The boom has helped push shares in Iowa ethanol plants to double or triple the initial price. Bill Couser, a corn grower and cattleman who was a driving force behind a new ethanol plant in neighboring Story County, says a grateful local school bus driver who bought shares "waves and honks every time she drives by."

"That's the secret of this ethanol industry," Couser said. "It's keeping the dollars at home."

In July, Pine Lake Corn Processors, the second Hardin County plant after Hawkeye's, announced profits for the previous eight months of $3,800 a share, more than the $3,250 cost of the initial investment. "It's worked out better than my wildest dreams," said Pine Lake President Larry Meints, a corn grower who pushed for the new plant after becoming fed up with hauling grain to distant elevators.

The new market means corn-rich Hardin County has to import the crop even though it grows 35 million bushels a year. The county can't supply its two ethanol refineries and its thriving pork, beef and poultry industries.

"Things are good here," said Howard B. Wenger, president of Iowa Falls State Bank, who reviews the balance sheets of hundreds of farmers.
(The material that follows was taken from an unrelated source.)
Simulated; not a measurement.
{"formula": "Rb2CaPu3O12", "space_group": "P-1", "property": "Bader charges", "method": {"name": "r²SCAN+U (U = 1 eV on Pu), with Bader's analysis of the density", "program": "our DFT code", "known_error": "In our tests on over 100 crystals, our DFT code's and VASP's mean charges of an element differed by 0.01 e in the median, and by about 0.3 e at most, in perchlorates, where our DFT code's match a calculation with all the electrons."}, "notes": ["Sites are numbered by element in the order of the structure's list, and are given only where an element's atoms differ by 0.05 e or more.", "A Bader charge is not an oxidation state: in a salt it's usually smaller, and in an alloy it also counts how the atoms share the space.", "Our own script averages the atoms' charges, and gives any maximum of the density on a bond between two like atoms of a non-metal or metalloid to those atoms.", "The values leave out spin–orbit coupling.", "The remaining notes are on the crystal's structure and ground state.", "With spin–orbit coupling a gap in r²SCAN+U is usually too narrow, so it needn't be nearer the real one than the gap without.", "r²SCAN+U can choose the wrong magnetic order, or give one to a crystal that really has none.", "With a U, an order of the f orbitals can distort a crystal far more than it really does."], "caution": "The crystal's structure or ground state is in some doubt; see the notes after the results.", "values": {"mean_charges_e": {"Rb": 0.91, "Ca": 1.64, "Pu": 2.76, "O": -0.98}, "charges_of_unlike_sites_e": {"Pu1": 2.72, "Pu2": 2.77, "Pu3": 2.79, "O1": -0.98, "O2": -0.96, "O3": -1.13, "O4": -0.87, "O5": -1.02, "O6": -0.91}, "mean_basin_volumes_Å3": {"Rb": 28.1, "Ca": 12.1, "Pu": 13.6, "O": 16.0}}, "structure": {"cell": {"a": 6.913, "b": 7.525, "c": 7.735, "alpha": 118.64, "beta": 91.46, "gamma": 114.86}, "sites": [["Rb", "2i", 0.4032, 0.2902, 0.625], ["Ca", "1a", 0, 0, 0], ["Pu", "1c", 0, 0.5, 0], ["Pu", "1d", 0.5, 0, 0], ["Pu", "1g", 0, 0.5, 0.5], ["O", "2i", 0.0862, 0.6567, 0.3544], ["O", "2i", 0.1007, 0.2987, 0.337], ["O", "2i", 0.2073, 0.8592, 0.0889], ["O", "2i", 0.2278, 0.4471, 0.0001], ["O", "2i", 0.3463, 0.7144, 0.7095], ["O", "2i", 0.3631, 0.1334, 0.9393]], "relaxed_in": "r²SCAN+U (U = 1 eV on Pu)", "starting_structure": "a calculated one from the Alexandria database"}, "ground_state": {"method": "r²SCAN+U", "program": "our DFT code", "energy_above_hull_meV_per_atom": 38, "magnetic_order": "ferrimagnetic"}, "notes_on_the_results": {"notes": ["The basins leave out 2% of the cell, where the density is under 0.001 electrons per bohr³.", "The remaining notes are on the crystal's structure and ground state.", "The crystal's relaxation moved far from the starting structure.", "The crystal's relaxation began in space group R-3m with 18 atoms in the primitive cell, and didn't keep that symmetry.", "The ground state's moments on plutonium are the spins alone, without the orbital moments that spin–orbit coupling brings. The real moments on plutonium, and their order, may be quite different, or they may vanish."]}, "run_times": {"this_property": ["Our DFT code, r²SCAN+U single point with Bader charges (18 atoms, 150 k-points, spin-polarised): 82 s on 16 vCPUs (Intel Xeon)."]}}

He estimates that most farmers earned between $100 and $400 an acre on their 2006 crop after expenses, depending on whether they owned or rented their land. That translates into profits of $100,000 to $400,000 on a 1,000-acre farm. The USDA predicts that net farm income will be $87.1 billion this year, up nearly 50 percent over 2006.

Iowa farmland values are up 18 percent in the past 12 months, according to Federal Reserve Board surveys, making millionaires on paper out of any farmers owning 200 acres free and clear.

The rural prosperity is due in large measure to billions of dollars in federal subsidies and incentives for corn-based energy. These include a 51-cent tax credit that gasoline manufacturers get on every gallon of ethanol they mix with their blends, and more than $500 million in federal cash to ethanol refiners between 2001 and 2006.

In 2005, Congress required the use of at least 7.5 billion gallons of ethanol a year by 2012. Then in 2006 came new demand for ethanol as a pollution-curbing additive, along with a jump in gasoline prices that made the corn-based fuel competitive.